Supervisors devoted much of their meeting time to roads and how the decisions they make affect the townships that go back into business in 2020.
Among those decisions is signage. Highway Superintendent Ann Chytka asked the board who will be responsible for road signs on township roads. She said Tory Penny, who takes care of the county’s signs, has been told two different things by the last two superintendents.
“We need to know so the townships can budget for them,” she said.
Dist. 1 Supervisor Cliff Morrow once served on the Arizona Township board. “Having been on both,” he said, “I don’t see how the townships can keep up with the regulations. You have to know what you’re doing.”
Road Foreman Dale Huffman said the county has been taking care of the job in all the townships the last couple of years. He suggested continuing that practice but charging the townships to install signs on township roads.
Chytka said Penny’s most recent inventory showed 80 stop signs in the county need replaced. Signs run about $27, the posts are another $16.
Dist. 7 Supervisor Carl Pearson said $50 to install a sign wasn’t an unreasonable rate.
Chytka said she’d work up a proposal for the board to address.
The board also will have to come up with a billing rate if the restarted townships want to contract with the county to maintain township roads. The county is now charging $90 an hour in the places where it already does that work, specifically Quinnebaugh Township. Conversely, Silver Creek Township hires its own contractor and pays $125 per hour.
The county’s road graders track their operational hours.
Dist. 4 Supervisor Paul Richards said an exact figure for time spent on particular roads, wouldn’t be needed. “If we can just get close, that’ll be a big help.
Board members also discussed equipment needs. While the board praised the efforts of county road crews to get the roads open in a timely manner following the Feb. 23 snowstorm, Dist. 6 Supervisor Gary Swanson said the crews probably could work more efficiently with one less road grader and one more payloader.

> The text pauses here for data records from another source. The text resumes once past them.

Calculations on a 2D sheet of InSbTe₃ in #160 (2-layer slab) with LDA (remark: doubtful) yield a density of states within about 0.2 eV of the Fermi energy of 0.120 states/eV per atom.

With r2SCAN, we obtain for α-quartz SiO2 in P3121 a volume per atom of 12.6 Å³/atom. As measured, it has a volume of 12.58 Å³/atom (diffraction).

Calculations on the CSi (112̄0) surface in #166 (d_slab = 9.2 Å) with MEAM (force field) yield a surface energy of 3.39 J/m². As measured, CSi (phase not stated) has a mean surface energy of 2.8 J/m² (ceramic).

Calculations on Al₈Cu₂IrPt in #21 with PBE yield a density of states within about 0.4 eV of the Fermi energy of 0.396 states/eV per atom.

With LDA, we obtain for tetragonal SrHfO3 in I4/mcm a computed largest Eg near the Fermi energy of 3.979 eV and a computed electronic gap between occupied and empty levels of 3.979 eV. Measurements on SrHfO3 (cubic perovskite, Pm-3m) find a band gap of 6.1 eV.

With r2SCAN, we obtain for the AgCuSn (001) surface in #139 (d_slab = 18.9 Å) a vacuum work function of 4.44 eV.

Calculations on the ordered Hf₀.₅Zr₀.₅N (112̄0) surface in #187 (d_slab = 4.7 Å) with r2SCAN yield an average distance from each atom to its closest neighbor of 2.105 angstrom, a separation of the film's two opposite outermost atomic planes of 3.054 angstrom and a minimum atomic pair distance r_min of 2.042 angstrom.

Calculations on the Pb₃Se₂Sn₂Te₃ (010) surface in #44 (d_slab = 9.4 Å) with PET-OMat-S (machine-learned potential) yield a surface energy of 0.16 J/m².

Calculations on the ordered Si₀.₅Sn₀.₅ (0001) surface in #187 (H-terminated 14.1 Å slab) with r2SCAN+rVV10 yield a computed lowest direct band-gap energy E_dir of 0.434 eV.

With revPBE, we obtain for a neutral vacant selenium site (3-fold site) in a sheet of Sb₂Se₂Te (supercell of 35 atoms at an in-plane biaxial strain of +1.5%) (remark: doubtful) an ionization energy of 4.19 eV.

Calculations on ordered ZnTe₀.₂₅Se₀.₇₅ in #215 with PBE yield a volume per atom of 25.0 Å³/atom.

With rev-vdW-DF2, we obtain for As₃Li₄Mg₄P in #215 a hole eff. mass (directional harmonic avg.) of 0.302 m_0.

With PW91+SOC, we obtain for AuBi₃Cu₂ in #164 a density of states within about 0.4 eV of the Fermi energy of 0.441 states/eV per atom.

Calculations on the Al₃Lu (0001) surface in #194 (d_slab = 9.2 Å) with BLYP (remark: doubtful: it includes the strain energy of another functional's geometry) yield a surface energy of 0.81 J/m².

With PBE, we obtain for the Pb₃SeSnTe₃ (110) surface in #123 (d_slab = 16.1 Å) an ionization energy of 4.19 eV.

With PBE, we obtain for the (010) surface of BiSb3SeTe5 in Cm (8.5 Å film) a CBM depth below vacuum of 4.08 eV.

Dist. 5 Supervisor Dale Webster sees it the other way.
“I think they’re running with the minimum they can run,” Webster said. “When (the snow) comes, you can’t get enough equipment.”
He suggested paying off the contract on one of the county’s graders and then keeping instead of trading it in on a new model.
Board chairman Dave Schold said a decision on that front may have to wait until the townships get going.
The townships are required to file a budget this summer.